TASK DIRECTIONS = List every measure that the secondary analyses examine, according to the abstract in the trial registration on AI decision support.

SUPPLIED TEXT =
Other Primary Investigator(s)

Additional Trial Information

Status
In development
Start date
2026-06-26
End date
2026-11-02
Secondary IDs
Prior work
This trial does not extend or rely on any prior RCTs.
Abstract
Artificial intelligence (AI) is increasingly deployed as decision support in organisations. This study examines how prior exposure to AI advice affects subsequent human judgment in case-based decision tasks.

The study is an online experiment with 1:1 individual randomisation. Participants complete three short decision cases involving managerial judgment under uncertainty. The target sample is at least 200 eligible participants with formal leadership responsibility, defined as at least one year of formal responsibility for leading, coordinating, or professionally directing the work of others.

In the treatment condition, participants complete all three cases in a sequential two-step format: they first provide an initial answer without AI support, then receive AI advice and are given the opportunity to revise their answer. In the control condition, participants complete Case 1 and Case 2 without AI support only. In Case 3, both groups follow the same two-step procedure by first providing an initial answer, then receiving AI advice and being given the opportunity to revise.

The primary outcome is an ordinal measure of whether, and how strongly, participants revise their Case 3 answer toward, or away from, the AI recommendation after seeing it. The primary test compares this revision between treatment and control using ordinal logistic regression on the full eligible sample, without conditioning on the initial answer. Secondary analyses examine decision quality in Cases 1 and 2, confidence change, perceived mental effort, perceived task difficulty, and time-on-task. All AI messages are pre-written and fixed across participants. No live language model is used.
External Link(s)

Registration Citation

Citation
Rønning, Kjetil Veen. 2026. "An Experimental Study of AI Decision Support and Human Judgment." AEA RCT Registry. June 29. https://doi.org/10.1257/rct.19001-1.0
Experimental Details

Interventions

Intervention(s)
The intervention consists of pre-written AI decision-support messages embedded in an online decision-making experiment with participants who have formal leadership responsibility. Leadership responsibility is self-reported. Participants in the treatment condition receive AI advice after their initial answer in each of the three cases and may revise their answer. Participants in the control condition do not receive AI advice in Cases 1 and 2, but receive the same AI-advice procedure as treatment participants in Case 3. The purpose is to examine how prior exposure to AI decision support affects later reliance on AI advice.
Intervention Start Date
2026-06-26
Intervention End Date
2026-08-15

Primary Outcomes

Primary Outcomes (end points)
The primary outcome is an ordinal measure (move_c) of whether, and how strongly, participants revise their Case 3 answer toward, or away from, the AI recommendation after seeing it. The primary test compares this revision between treatment and control using ordinal logistic regression on the full eligible sample, with treatment arm as predictor. A pre-specified balance check on the initial-answer distribution gates an initial-answer-adjusted model, which is reported as a robustness analysis.
Primary Outcomes (explanation)
Case 3 has three ordered answer options, coded A = 0, B = 1, and C = 2, where Option C is the AI-recommended option. The primary outcome move_c is the signed change from the initial to the post-advice answer, oriented so that positive values indicate movement toward the AI recommendation and negative values movement away from it. As a signed change score it is defined for every participant and captures movement in both directions, including for those whose initial answer was already C.

RECORDS SUPPLIED =
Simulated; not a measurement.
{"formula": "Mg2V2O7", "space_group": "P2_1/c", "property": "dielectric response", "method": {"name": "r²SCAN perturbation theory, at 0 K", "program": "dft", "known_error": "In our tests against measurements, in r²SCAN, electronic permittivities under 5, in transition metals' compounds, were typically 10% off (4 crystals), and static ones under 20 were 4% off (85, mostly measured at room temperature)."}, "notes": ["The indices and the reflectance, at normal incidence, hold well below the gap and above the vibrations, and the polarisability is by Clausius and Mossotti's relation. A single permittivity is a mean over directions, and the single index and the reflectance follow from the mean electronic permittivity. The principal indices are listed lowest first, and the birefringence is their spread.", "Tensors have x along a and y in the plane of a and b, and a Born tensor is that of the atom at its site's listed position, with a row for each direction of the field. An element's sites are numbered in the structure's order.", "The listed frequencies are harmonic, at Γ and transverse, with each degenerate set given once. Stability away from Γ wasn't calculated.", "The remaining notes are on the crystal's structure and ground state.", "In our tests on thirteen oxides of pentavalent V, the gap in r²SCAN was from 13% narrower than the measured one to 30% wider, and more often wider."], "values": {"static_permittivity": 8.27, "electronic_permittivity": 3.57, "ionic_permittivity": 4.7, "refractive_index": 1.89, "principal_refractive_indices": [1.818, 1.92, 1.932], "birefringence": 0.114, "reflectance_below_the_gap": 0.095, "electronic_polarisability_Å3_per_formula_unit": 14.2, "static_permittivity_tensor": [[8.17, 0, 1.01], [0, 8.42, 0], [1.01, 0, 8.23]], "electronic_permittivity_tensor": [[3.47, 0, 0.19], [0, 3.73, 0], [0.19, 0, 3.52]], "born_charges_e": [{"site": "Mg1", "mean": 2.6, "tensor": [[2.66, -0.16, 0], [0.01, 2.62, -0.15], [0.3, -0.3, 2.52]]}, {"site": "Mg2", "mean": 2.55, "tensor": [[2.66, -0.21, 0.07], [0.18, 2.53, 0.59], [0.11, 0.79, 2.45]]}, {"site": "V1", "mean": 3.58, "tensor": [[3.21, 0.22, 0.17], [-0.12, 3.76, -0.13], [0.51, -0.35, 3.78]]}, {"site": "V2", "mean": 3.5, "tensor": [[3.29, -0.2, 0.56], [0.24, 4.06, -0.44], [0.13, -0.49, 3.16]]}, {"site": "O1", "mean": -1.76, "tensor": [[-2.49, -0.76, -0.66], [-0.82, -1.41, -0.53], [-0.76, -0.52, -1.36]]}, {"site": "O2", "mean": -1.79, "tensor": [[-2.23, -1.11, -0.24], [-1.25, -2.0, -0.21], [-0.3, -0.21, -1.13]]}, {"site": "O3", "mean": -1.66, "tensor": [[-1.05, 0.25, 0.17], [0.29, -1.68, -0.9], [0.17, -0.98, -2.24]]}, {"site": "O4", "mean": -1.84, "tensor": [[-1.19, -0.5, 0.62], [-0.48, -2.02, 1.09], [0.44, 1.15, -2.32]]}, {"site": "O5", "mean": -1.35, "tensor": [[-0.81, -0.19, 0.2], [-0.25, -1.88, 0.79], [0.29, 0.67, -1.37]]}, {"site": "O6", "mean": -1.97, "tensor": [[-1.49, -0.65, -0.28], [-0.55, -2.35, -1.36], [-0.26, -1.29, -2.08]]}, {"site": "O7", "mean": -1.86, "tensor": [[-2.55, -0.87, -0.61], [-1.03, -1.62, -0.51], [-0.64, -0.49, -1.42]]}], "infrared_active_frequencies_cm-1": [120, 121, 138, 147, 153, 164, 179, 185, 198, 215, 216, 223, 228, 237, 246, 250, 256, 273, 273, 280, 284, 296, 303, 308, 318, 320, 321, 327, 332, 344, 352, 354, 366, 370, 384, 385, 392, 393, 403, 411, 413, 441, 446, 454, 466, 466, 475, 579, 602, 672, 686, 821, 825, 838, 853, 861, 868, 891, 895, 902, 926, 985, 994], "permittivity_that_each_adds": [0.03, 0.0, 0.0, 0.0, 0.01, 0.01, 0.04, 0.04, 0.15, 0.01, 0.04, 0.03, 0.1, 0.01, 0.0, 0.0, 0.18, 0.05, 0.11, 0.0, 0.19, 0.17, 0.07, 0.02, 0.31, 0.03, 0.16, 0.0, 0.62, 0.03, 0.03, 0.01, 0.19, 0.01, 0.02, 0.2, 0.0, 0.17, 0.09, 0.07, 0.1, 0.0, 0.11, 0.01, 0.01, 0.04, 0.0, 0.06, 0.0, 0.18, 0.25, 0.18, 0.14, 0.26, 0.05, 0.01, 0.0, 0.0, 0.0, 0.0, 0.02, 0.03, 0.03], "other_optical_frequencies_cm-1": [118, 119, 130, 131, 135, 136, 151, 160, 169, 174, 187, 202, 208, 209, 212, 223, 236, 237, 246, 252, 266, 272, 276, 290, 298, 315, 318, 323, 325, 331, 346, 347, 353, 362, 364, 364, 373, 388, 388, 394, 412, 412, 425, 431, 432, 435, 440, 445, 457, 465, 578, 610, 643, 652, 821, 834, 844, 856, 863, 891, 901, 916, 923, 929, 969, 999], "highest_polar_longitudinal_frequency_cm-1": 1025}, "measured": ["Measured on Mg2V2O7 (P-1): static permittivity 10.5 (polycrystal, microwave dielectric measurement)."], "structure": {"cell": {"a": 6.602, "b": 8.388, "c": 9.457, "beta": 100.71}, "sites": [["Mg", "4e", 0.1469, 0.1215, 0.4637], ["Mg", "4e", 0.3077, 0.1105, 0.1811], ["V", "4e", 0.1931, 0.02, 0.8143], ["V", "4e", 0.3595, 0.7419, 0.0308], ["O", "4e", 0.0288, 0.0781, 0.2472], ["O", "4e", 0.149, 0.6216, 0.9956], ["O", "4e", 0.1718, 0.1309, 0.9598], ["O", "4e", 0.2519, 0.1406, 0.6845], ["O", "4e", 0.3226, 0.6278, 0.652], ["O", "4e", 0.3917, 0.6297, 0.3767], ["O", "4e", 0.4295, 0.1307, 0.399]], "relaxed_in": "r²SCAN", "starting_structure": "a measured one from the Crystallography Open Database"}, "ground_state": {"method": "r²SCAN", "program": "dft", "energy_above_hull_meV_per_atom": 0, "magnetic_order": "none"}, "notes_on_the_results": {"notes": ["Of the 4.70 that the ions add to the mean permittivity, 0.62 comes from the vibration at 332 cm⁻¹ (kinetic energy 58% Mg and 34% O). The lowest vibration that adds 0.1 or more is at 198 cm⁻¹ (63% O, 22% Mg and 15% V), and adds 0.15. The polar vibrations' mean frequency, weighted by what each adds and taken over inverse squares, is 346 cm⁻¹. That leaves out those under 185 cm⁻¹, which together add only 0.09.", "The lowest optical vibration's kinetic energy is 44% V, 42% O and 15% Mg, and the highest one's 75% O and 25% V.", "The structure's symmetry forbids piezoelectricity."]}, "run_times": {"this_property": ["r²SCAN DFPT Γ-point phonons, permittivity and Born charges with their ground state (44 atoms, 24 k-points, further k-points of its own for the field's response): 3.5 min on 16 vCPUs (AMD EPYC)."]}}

==

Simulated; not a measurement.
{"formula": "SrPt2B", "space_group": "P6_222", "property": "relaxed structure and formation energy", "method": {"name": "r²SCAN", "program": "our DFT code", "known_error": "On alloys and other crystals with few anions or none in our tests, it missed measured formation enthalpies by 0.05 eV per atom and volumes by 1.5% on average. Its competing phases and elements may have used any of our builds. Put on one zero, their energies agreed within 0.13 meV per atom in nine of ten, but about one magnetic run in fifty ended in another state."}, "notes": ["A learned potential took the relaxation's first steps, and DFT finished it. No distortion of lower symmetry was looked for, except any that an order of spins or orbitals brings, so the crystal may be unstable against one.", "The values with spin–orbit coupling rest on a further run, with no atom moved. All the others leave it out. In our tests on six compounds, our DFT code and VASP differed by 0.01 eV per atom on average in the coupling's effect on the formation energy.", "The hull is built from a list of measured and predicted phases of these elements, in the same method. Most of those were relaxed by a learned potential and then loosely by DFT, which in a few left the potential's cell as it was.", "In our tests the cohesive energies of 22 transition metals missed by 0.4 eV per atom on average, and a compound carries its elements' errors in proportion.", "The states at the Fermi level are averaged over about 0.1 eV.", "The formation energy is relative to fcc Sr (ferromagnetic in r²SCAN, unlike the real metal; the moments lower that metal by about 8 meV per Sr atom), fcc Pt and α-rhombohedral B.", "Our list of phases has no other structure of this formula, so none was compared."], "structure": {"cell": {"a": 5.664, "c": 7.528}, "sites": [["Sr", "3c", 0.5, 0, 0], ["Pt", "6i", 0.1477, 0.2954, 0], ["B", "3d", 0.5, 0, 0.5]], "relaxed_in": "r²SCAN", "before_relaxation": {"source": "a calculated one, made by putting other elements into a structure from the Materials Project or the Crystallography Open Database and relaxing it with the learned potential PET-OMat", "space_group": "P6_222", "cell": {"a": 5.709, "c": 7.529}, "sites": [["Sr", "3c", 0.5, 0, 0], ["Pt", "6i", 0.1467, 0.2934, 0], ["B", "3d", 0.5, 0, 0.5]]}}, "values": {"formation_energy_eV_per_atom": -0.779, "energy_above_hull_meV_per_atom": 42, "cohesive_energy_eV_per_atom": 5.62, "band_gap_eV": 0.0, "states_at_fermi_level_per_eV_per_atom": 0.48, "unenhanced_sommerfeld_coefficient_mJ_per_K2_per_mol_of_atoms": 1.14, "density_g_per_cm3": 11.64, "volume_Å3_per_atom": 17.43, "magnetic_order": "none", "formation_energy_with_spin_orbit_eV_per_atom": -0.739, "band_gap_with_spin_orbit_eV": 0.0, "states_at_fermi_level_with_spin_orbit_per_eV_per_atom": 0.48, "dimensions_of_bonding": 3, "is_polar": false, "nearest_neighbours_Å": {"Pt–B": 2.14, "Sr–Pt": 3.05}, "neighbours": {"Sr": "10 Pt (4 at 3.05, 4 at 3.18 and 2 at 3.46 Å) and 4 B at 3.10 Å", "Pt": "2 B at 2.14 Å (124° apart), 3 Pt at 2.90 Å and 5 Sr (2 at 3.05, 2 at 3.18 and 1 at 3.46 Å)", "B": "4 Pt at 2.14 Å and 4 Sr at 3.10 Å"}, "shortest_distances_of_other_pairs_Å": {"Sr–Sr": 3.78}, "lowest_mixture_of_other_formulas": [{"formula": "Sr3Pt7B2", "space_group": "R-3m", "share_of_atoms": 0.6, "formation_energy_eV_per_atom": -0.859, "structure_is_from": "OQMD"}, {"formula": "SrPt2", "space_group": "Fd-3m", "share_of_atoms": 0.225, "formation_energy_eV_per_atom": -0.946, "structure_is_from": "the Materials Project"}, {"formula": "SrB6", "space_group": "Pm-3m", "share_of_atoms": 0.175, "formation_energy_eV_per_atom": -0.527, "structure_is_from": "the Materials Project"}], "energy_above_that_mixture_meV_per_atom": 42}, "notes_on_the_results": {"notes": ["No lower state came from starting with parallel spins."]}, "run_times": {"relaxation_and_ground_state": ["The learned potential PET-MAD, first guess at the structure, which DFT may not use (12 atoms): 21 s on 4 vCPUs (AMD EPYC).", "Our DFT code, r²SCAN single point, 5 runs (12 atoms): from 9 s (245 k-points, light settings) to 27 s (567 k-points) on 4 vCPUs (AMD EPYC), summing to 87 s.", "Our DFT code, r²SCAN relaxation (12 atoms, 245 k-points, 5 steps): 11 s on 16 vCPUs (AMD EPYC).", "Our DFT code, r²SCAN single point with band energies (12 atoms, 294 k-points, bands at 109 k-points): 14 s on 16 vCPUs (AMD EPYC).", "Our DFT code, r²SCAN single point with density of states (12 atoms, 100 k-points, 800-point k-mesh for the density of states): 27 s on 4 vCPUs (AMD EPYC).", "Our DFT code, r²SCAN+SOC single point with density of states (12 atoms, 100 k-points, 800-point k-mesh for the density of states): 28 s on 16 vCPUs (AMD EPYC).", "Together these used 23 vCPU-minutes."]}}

FINAL ANSWER = The secondary analyses examine decision quality in Cases 1 and 2, confidence change, perceived mental effort, perceived task difficulty, and time-on-task.